◆ TEXT PASSAGE
####

Dare to do Edinburgh in August
Photo Credit To Joan Boxall. Looking North from Edinburgh Castle walls to the Firth of Forth.

Dare to do Edinburgh in August

Charles Dickens said, “Coming back to Edinburgh is like coming home.” For me, it’s been over 40 years since I went on an Edinburgh exchange with UBC’s women’s field hockey team. For my husband Ken, it’s a first-time visit. We’re primed for some Celtic fun.

Edinburgh, Scotland is well-known for its sloping Royal Mile with Edinburgh Castle on top, the Palace of Holyroodhouse at its base – and a gazillion pubs in between. The Edinburgh Review of 1838 stated that Edinburgh’s architecture is in its landscape. By day, the castle is a craggy landmark and, by night, it’s a fully-lit musical spectacle known as the Royal Edinburgh Military Tattoo. August is the Scottish capital’s busiest month, memorable for the Tattoo and the festival atmosphere.

Here are seven ways to celebrate:

WALK AROUND

The Edinburgh Festival Voluntary Guides Association leads free two-hour walks along the Royal Mile during August from the castle crag to the Palace of Holyroodhouse. Tours leave from the City Chambers, across from St. Giles Cathedral, mid-morning and mid-afternoon on the Royal Mile.

Our guide, John Thompson, is a retired teacher in tweed tam. He’s one of 60 guides in this association, which started in 1947. Our group follows him down steep Old Town side streets known as closes.

A Black Watch (Royal Highlander) piper. Photo by Joan Boxall.

He takes us by Dean Brodie’s Tavern. This 18th-century rogue inspired Robert Louis Stevenson’s Jekyll-and-Hyde story of good versus evil. Law and order in mind, we visit the impressive hammer-beamed oak roof of Parliament Hall, which houses the Supreme Court of Scotland. Nearby, church reformer, John Knox is allegedly buried under parking stall #23 of St. Giles Cathedral parking lot. Check out the free Writers Museum for more on the Scots scribblers: Stevenson, Scott and Burns at the top o’ the Royal Mile.

JK Rowling began and ended her Harry Potter series from the Elephant Café and the Balmoral Hotel. At Maxie’s Bistro, we crunch French bread over a bowl of pureed pepper-and-stilton soup, overlooking JK’s inspiration for Hogwarts School of Witchcraft and Wizardry, a 17th-century school with turrets and towers.

####

◆ WHAT YOU ARE ASKED TO DO
According to the article on visiting Edinburgh in August, from which place do the free two-hour walks along the Royal Mile leave?

◆ DATA SHOWN
####

Machine-learning estimates (not calculations).

We ran ML-r²SCAN on the La-Mg-Ir-Au compound La<sub>2</sub>Mg<sub>4</sub>IrAu (space group P4mm) and found that its bulk-to-shear modulus ratio is 2.7.

When Ti6SiSnN2 (space group Cmcm) is calculated with ML-r²SCAN, the bulk-to-shear modulus ratio is 1.9.

We ran ML-r²SCAN on Sr2SnPd4As3 (space group P2/m) and found that its bulk-to-shear modulus ratio is 3.3.

When the La-Rh-In compound La<sub>2</sub>Rh<sub>2</sub>In (space group P4/mbm) is calculated with ML-r²SCAN, the bulk-to-shear modulus ratio is 3.4.

When Gd<sub>18</sub>Hf<sub>3</sub>Bi<sub>6</sub>C<sub>3</sub>N<sub>4</sub> (space group P3m1) is calculated with ML-r2SCAN+rVV10, the bulk-to-shear modulus ratio is 1.7.

We ran ML-r2SCAN+rVV10 on the Ca-Ag-Au compound Ca<sub>8</sub>AgAu<sub>3</sub> (space group R-3m) and found that its bulk-to-shear modulus ratio is 2.8.

We ran ML-r2SCAN+rVV10 on C<sub>14</sub>H<sub>9</sub>ClN<sub>2</sub> (space group P2<sub>1</sub>) and found that its bulk-to-shear modulus ratio is 2.4.

When the La-Sc-Au-Ga compound La<sub>2</sub>ScAu<sub>3</sub>Ga<sub>4</sub> (space group P-4m2) is calculated with ML-r²SCAN, the bulk-to-shear modulus ratio is 2.5.

We ran ML-r²SCAN on CaRu2Al2B (space group P4/mmm) and found that its bulk-to-shear modulus ratio is 1.5.

We ran ML-r²SCAN on Hf<sub>4</sub>Mn<sub>7</sub>Bi<sub>2</sub>B<sub>4</sub>C (space group R-3m) and found that its bulk-to-shear modulus ratio is 1.4.

We ran ML-r²SCAN on Sc4S3 (space group C2/m) and found that its bulk-to-shear modulus ratio is 1.8.

When TiAs2S6 (space group Fdd2) is calculated with ML-r2SCAN+rVV10, the bulk-to-shear modulus ratio is 1.9.

We ran ML-r²SCAN on U<sub>5</sub>Ge (uranium germanide) (space group Cmmm) and found that its bulk-to-shear modulus ratio is 1.6.

We ran ML-r²SCAN on Mg<sub>2</sub>Al<sub>3</sub>Zn<sub>8</sub>Ag<sub>6</sub>Pd<sub>3</sub> (space group Pmm2) and found that its bulk-to-shear modulus ratio is 3.1.

When Y4Pd3Sn (space group P4/mmm) is calculated with ML-r²SCAN, the bulk-to-shear modulus ratio is 2.9.

We ran ML-r2SCAN+rVV10 on the Li-Rh-Zr compound Li<sub>6</sub>RhZr (space group Amm2) and found that its bulk-to-shear modulus ratio is 2.0.

When the Sc-Hf-Pd-Al compound ScHf<sub>2</sub>Pd<sub>4</sub>Al (space group P-31m) is calculated with ML-r²SCAN, the bulk-to-shear modulus ratio is 3.5.

When LaOAuPt5 (space group Imm2) is calculated with ML-r²SCAN, the bulk-to-shear modulus ratio is 3.5.

We ran ML-r²SCAN on La8As3P3S (space group R-3m) and found that its bulk-to-shear modulus ratio is 1.7.

When YRu<sub>2</sub>RhB<sub>2</sub> (yttrium ruthenium rhodium boride) (space group Cmmm) is calculated with ML-r²SCAN, the bulk-to-shear modulus ratio is 2.0.

When Ta4Ru5C (space group P4/mmm) is calculated with ML-r²SCAN, the bulk-to-shear modulus ratio is 2.7.

We ran ML-r²SCAN on the In-Ni-Fe compound In<sub>5</sub>NiFe<sub>4</sub> (space group P4/mmm) and found that its bulk-to-shear modulus ratio is 2.3.

When Ba2ZnRh7 (space group P-4m2) is calculated with ML-r²SCAN, the bulk-to-shear modulus ratio is 2.9.

We ran ML-r²SCAN on Hf<sub>5</sub>Pd<sub>3</sub>Te (hafnium palladium telluride) (space group P6<sub>3</sub>/mcm) and found that its bulk-to-shear modulus ratio is 3.2.

We ran ML-r²SCAN on Ti<sub>4</sub>Rh<sub>7</sub>Si<sub>6</sub> (titanium rhodium silicide) (space group Im-3m) and found that its bulk-to-shear modulus ratio is 2.0.

When RaTi6Nb4Pd (space group P4/mmm) is calculated with ML-r²SCAN, the bulk-to-shear modulus ratio is 2.9.

We ran ML-r²SCAN on the Zn-Co-Mo-W compound Zn<sub>3</sub>Co<sub>15</sub>Mo<sub>3</sub>W (space group Cmcm) and found that its bulk-to-shear modulus ratio is 2.2.

We ran ML-r²SCAN on the Zr-Mn-Sn compound Zr<sub>6</sub>MnSn<sub>2</sub> (space group P-62m) and found that its bulk-to-shear modulus ratio is 2.0.

When the Hf-Ti-Zn-Ni compound HfTi<sub>3</sub>Zn<sub>4</sub>Ni<sub>5</sub> (space group P4/mmm) is calculated with ML-r²SCAN, the bulk-to-shear modulus ratio is 3.0.

When La<sub>8</sub>Zn<sub>2</sub>As (lanthanum zinc arsenide) (space group C2/m) is calculated with ML-r²SCAN, the bulk-to-shear modulus ratio is 2.6.

When BaAg2HfF8 (space group Pmmm) is calculated with ML-r²SCAN, the bulk-to-shear modulus ratio is 3.4.

We ran ML-r2SCAN+rVV10 on Na<sub>2</sub>TlYBr<sub>6</sub> (sodium thallium yttrium bromide) (space group R3) and found that its bulk-to-shear modulus ratio is 2.4.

####

◆ EXERCISE RESPONSE
The City Chambers, across from St. Giles Cathedral.